> _Exercise 1_: According to the article below about the dressmaker and her son at Joann Fabrics, why did Phillips want to cheer up her son? Answer in one or two sentences.
> _Exercise 2_: Do these statements agree with the article about the dressmaker and her son at Joann Fabrics? Give yes or no for each, and quote the words that decide it. (a) The employee stopped lecturing once the shift manager stepped in. (b) Phillips used to be a shift manager at the same store. (c) Phillips posted about the experience on TikTok on the day it happened.

== Extract

Piper Phillips, 37, a dressmaker of four years who also goes by @Palousedressco on TikTok, took her 7-year-old son to their local Joann Fabrics store in Moscow, Idaho, on September 7 to pick up materials for his dress.
Phillips said she wanted to cheer up her son after she received a call from his school's principal saying bullies taunted him for wearing a dress.
At the store, Phillips and her son picked up a Spider-Man-patterned fabric. At the counter, the employee asked Phillip's son what he was making — to which he responded a Spider-Man dress. The unnamed female employee expressed confusion about why Phillips was making a dress for her son.
"She just stopped what she was doing," Phillips recalled. "She stopped measuring and asked us more questions. And I tried really hard to stop the conversation several times, and she just kept going."
Phillips said the employee then began lecturing the two and told Phillips' son directly that boys couldn't wear dresses. The employee became irate and wouldn't stop lecturing the two even after the store's shift manager came over to tell her to stop, Phillips said.
"I was seeing red, and I was just trying to stay calm," she said, adding that she was "very aware that my son was watching and listening and that I needed to model the appropriate behavior, and that's really hard to do in the moment."
"So I just tried really hard to stay calm and to speak bluntly, and to the point, and clearly put up a boundary," she said. "I told her 'stop' several times."
Phillips told Insider her son took an interest in wearing a dress about a year ago after watching "Frozen."
"So, I bought him an Elsa dress-up kit, and he put the dress on, and twirled, and smiled so big and just loved it so much," Phillips said. "And then a few months later he found this fabric in my sewing room that was pink with butterflies on it, and he was like, 'Mom, I want to dress out of this.' And I was like, 'OK, you came to the right spot.'"
A week after the incident, Phillips posted on TikTok about her experience at the store and amassed more than 4 million views.
A Joann Fabrics representative told Insider in a statement that the employee was fired after making the "inappropriate, judgmental and derogatory remarks."
"JOANN absolutely stands for inclusivity and creativity for all, and we are proud to support our thousands of customers and Team Members who are part of the LGBTQ+ community," the statement said. "We do not tolerate discrimination, disrespect or harassment in any form and terminated the Team Member immediately upon investigation."
Phillips, who was also a former shift manager at that Joann Fabrics store, said she recalled working with the employee who would occasionally proselytize while working.
"I'm glad to see that she's no longer there," she said. "But it's a reflection on the culture of that store and the company, how that kind of thing slips through the cracks and how that was able to go on for so long, at a supposedly inclusive diversity-oriented company."
"I'd like to see a little bit more done, I think, before we go back," she added.
Phillips told Insider she spoke with her son after the store experience and told him that people would say rude things but he should keep being himself and being proud of himself. She also offered advice for other parents based on her experience.
"I would say that your child is going to learn from you how to think and how to feel and how to act, so if you model the behavior and you model the love and the confidence and the support that you want your child to have — and it's like magic — your child will receive that message," Phillips said.

====
== Information provided

A fitted model's guesses for possibly hypothetical materials (not first-principles results)

ML-r2SCAN shifted to the HSE06 gap predicts that La2OSH2 [R-3m] has a refractive index at 589 nm (across c) of 2.4. ML-r²SCAN gives AlRhTi2 [I4/mmm, tetragonal] a resistivity times mean free path along worst axis of 25 ×10⁻¹⁶ Ω m². ML-r²SCAN gives Al3Pd2In2 [C2/m, monoclinic] an absorption of a small sphere in water (400 to 700 nm) of 13 μm²/μm³. ML-HSE gives C15H8ClIrO2 [P-1] a predicted band gap with spin-orbit coupling of 2.7 eV. ML-r²SCAN gives Ga2MnSe3S [P-3c1, trigonal] a vibrational free energy (50 K) of 31 meV/atom. ML-r²SCAN gives Al3GaCs5 [P63/mcm, hexagonal] a sunlight absorbed by an opaque piece of 60 %. ML-r²SCAN gives RuN2Ga [P4/mmm, tetragonal] a formation energy with spin-orbit coupling of 0.0 eV/atom. ML-r2SCAN+rVV10 predicts that CaAg6GeBi4 [C2/m, monoclinic] has a colour CIELAB (L*) of 82. ML-r2SCAN and r2SCAN+rVV10 predicts that BaZn2GeSeS3 [P1] has an electronic polarisability of 29 Å³ per formula unit. ML-r²SCAN gives the (102) facet of Mo2Cu2O5 [P2/m, monoclinic] a tensile surface stress averaged over directions of 0.2 N/m. ML-r²SCAN gives ordered Zr0.75Ti0.25Sb [P3m1, trigonal] a reflectance (dip in reflectance) of 42 %. ML-r²SCAN predicts that GaRh3Ba2Ge4 [P-4m2, tetragonal] has a states at the Fermi level of 0.62 per eV per atom. ML-r2SCAN+U predicts that MoCu3FeTlO6 [P213, cubic] has an isochoric specific heat at 298 K of 0.38 J/(g K). ML-DD-r2SCANH with spin-orbit coupling predicts that Sn2CrSr5Te2N7 [C2/c, monoclinic] has an excess of the least direct gap over the band gap by DD-r2SCANH of 0.03 eV. ML-r²SCAN predicts that SrGa6Sn [Cmmm] has a least unscreened plasma energy over polarisations of 5.1 eV. ML-r2SCAN and PBEsol+U gives CrInZnSe4 [Imma, orthorhombic] a strongest infrared line's intensity of 346 km/mol. ML-r2SCAN+U gives HoScTeO6 [P-31c] (at 300 K) a four phonon percent of heat carrying phonons scattering of 3.3. ML-r²SCAN predicts that Bi2Co4MnV [P-1, triclinic] has a size of the spin polarisation at Fermi level of 14 %. ML-r²SCAN gives TiGe2C [Cmcm, orthorhombic] an absorption of a small sphere in water (700 to 1350 nm) of 3.8 μm²/μm³. ML-r2SCAN+U gives CoLaSO6 [P312, trigonal] a bulk over shear modulus of 2.5. ML-r²SCAN predicts that BaSiTeO6 [P312] (at 300 K) has a heat capacity weighted anharmonic linewidth percent of frequency of 1.0. ML-r²SCAN predicts that MgCaNa4Si2S8 [R-3m, rhombohedral] has a total infrared intensity of 5745 km/mol. ML-r²SCAN gives GeScNi2Si4 [I4mm, tetragonal] a mean interband ε2 from 800 to 2500 nm of 38. ML-r²SCAN predicts that Bi2Ag4Fe3La15 [P-62m, hexagonal] has an interband ε2 (0.75 eV) of 55.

====

> _Your solution 1_: Phillips had received a call from the principal of her son's school, who said bullies had taunted him for wearing a dress.

> _Your solution 2_:
(a) No: the employee "wouldn't stop lecturing the two even after the store's shift manager came over to tell her to stop".
(b) Yes: Phillips "was also a former shift manager at that Joann Fabrics store".
(c) No: "A week after the incident, Phillips posted on TikTok about her experience at the store".